Yasuke was born somewhere in East Africa, but the details of his early life aren't well documented. Recordkeeping in the 16th Century was far better than in earlier eras but was sparse by modern standards. Furthermore, the lives of villagers and commoners have never been well-documented compared to those of the ruling classes. As such, there is some debate as to what exactly transpired in Yasuke's early life.

In his 1627 book Eccliasastical Historical of the Isles and Kingdoms of Japan, Francois Solier claimed Yasuke was born in Mozambique. Some modern historians believe he was one of the Makua people -- a Bantu group who live in the region -- and it has been proposed that his name was originally Yasufe. However, historian Thomas Lockley is not convinced.

Lockley and Geoggrey Gerard's 2019 book African Samurai: The True Story of Yasuke, a Legendary Black Warrior in Feudal Japan argues that Yasuke was famed for his incredible height and martial prowess, though the Makua were shorter and nonviolent. The book suggests that he was actually one of the Dinka people, cattle herders and skilled warriors living along the Nile in modern-day South Sudan. Lockley and Gerard describe a possible scenario in which Sudanese slavers might have attacked Yasuke's village, their bodies painted white with mud from the Nile, murdering the men of the village and then taking the women and children to be sold into slavery in the port city of Suakin, where he was shipped overseas to India.

Yasuke's Time In India

In India, Yasuke trained to become a Habshi warrior. During the Mughal Empire, Habshi were enslaved soldiers who served feudal lords or were hired out as mercenaries. It is important to remember that slavery was not the same in all places and the popular image of slavery in the Americas is far worse than what many other slave cultures had. Yasuke would have been respected as an elite warrior, allowed to own property and given far more personal freedom than many European serfs. He trained in both cavalry and infantry tactics, mastering spear-fighting and serving alongside seven hundred other African mercenaries under the Persian leader Ibrahim Husain Mirza. The Mughal Empire was a cultural hub with many free African people, and it is possible that he earned his freedom through military achievements.

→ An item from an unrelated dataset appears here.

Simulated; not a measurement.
{"conductor": "Rh (fcc)", "grain_boundary": "asymmetric 52.2° boundary (3 -4 0)/(2 -11 10) (Σ75)", "guest": "C", "series": ["C at the asymmetric 52.2° boundary (3 -4 0)/(2 -11 10) (Σ75) of Rh (fcc)", "5.54 guests per nm² at the asymmetric 52.2° boundary (3 -4 0)/(2 -11 10) (Σ75) of Rh (fcc)"], "method_of_the_energies": "Plane-wave PAW DFT in our DFT code, at 0 K, without vibrations or spin–orbit coupling. The periodic cell has 246 atoms, and two boundaries about 15 Å apart, which an inversion makes alike. r²SCAN relaxed its atoms (to 0.015 eV/Å, on a coarser mesh, and without the program's test for saddles) and its third vector. The energies are single points on a mesh of 20 k-points in the whole zone, with a Gaussian smearing of 0.15 eV extrapolated to none, and with the search for lower electronic states on. Those in PBEsol and RPBE are on r²SCAN's structures, scaled evenly to each method's own bulk volume. The plane waves fade out smoothly around 540 eV in r²SCAN, 510 eV in PBEsol and 510 eV in RPBE. The segregation energy is the mean cost of moving a guest to the boundary from the perfect crystal, so a negative one favours the boundary. In the perfect crystal the guest has the lowest of 3 forms that r²SCAN relaxed, in holes that a learned potential proposed or in an atom's place. That cell is fixed, and has 144 sites and 72 k-points. Any of the host's atoms that are gained or lost count at the bulk's energy. The clean boundary has the same cutoffs and k-points.", "method_of_the_resistance": "Landauer transmission at zero bias between two semi-infinite perfect crystals, from plane-wave PAW DFT in our DFT code, in r²SCAN, PBEsol and LAK (the meta-GGA of Lebeda, Aschebrock and Kümmel), all on one structure. The junction's potential comes from a slab of 358 atoms, with about 15 Å or more of each crystal, k-points that span 38 Å or more, a Gaussian smearing of 0.1 eV and no search for lower electronic states. Each crystal's potential comes from a bulk run of its own. The plane waves fade out smoothly around 540 eV in r²SCAN, 510 eV in PBEsol and 570 eV in LAK. The conductance per area, G, is averaged over the electrons' energies at 300 K, with the atoms at rest, and is summed over 52 inequivalent k-points in r²SCAN, on a fixed mesh of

Yasuke was in the besieged city of Surat when it surrendered to the Mughal Emperor Akbar I. Both the Habshi soldiers and the city's Portuguese Jesuits were permitted to flee Surat. He joined up with the Jesuits and a short while later entered the service of Alessandro Valignano, the man personally tasked with spreading Catholicism throughout East Asia. He became Valignano's bodyguard and accompanied the Portuguese priest on a mission to Japan.

Jesuits In Japan


The Jesuits were a Catholic order interested in spreading their faith through the world. They were known for their compassion and cultural understanding, rare qualities at a time when the Church still advocated killing and enslaving non-Catholics. The Jesuits were also a militant order and they sometimes led indigenous peoples to rise against colonial oppressors. However, they were also willing to bloody their hands if they thought it would help save some souls. Jesuits traded in enslaved people and guns, and they gained influence in Japan by promising European firearms to feudal lords in exchange for agreeing to protect the Jesuits and convert to Catholicism (which also meant forcibly converting their subjects).

As the head of the East Asian Jesuits, Valignano believed in respecting Japanese culture. However, he still employed seedy political strategies and dramatic theatricality. Hiring Yasuke as a bodyguard was an example of the latter. African men were known in Japan and depicted in Sengoku Era art. But this was a time when the average Japanese person stood at only about five feet, so seeing a six-and-a-half-foot warrior with East African features made quite an impression. Crowds who had come to see Valignano soon flocked around Yasuke instead. Soon, he was recruited by Oda Nobunaga, the most important man in Japan. Eventually, Nobunaga granted Yasuke a pair of swords and made him the first non-Japanese samurai. The rest is history.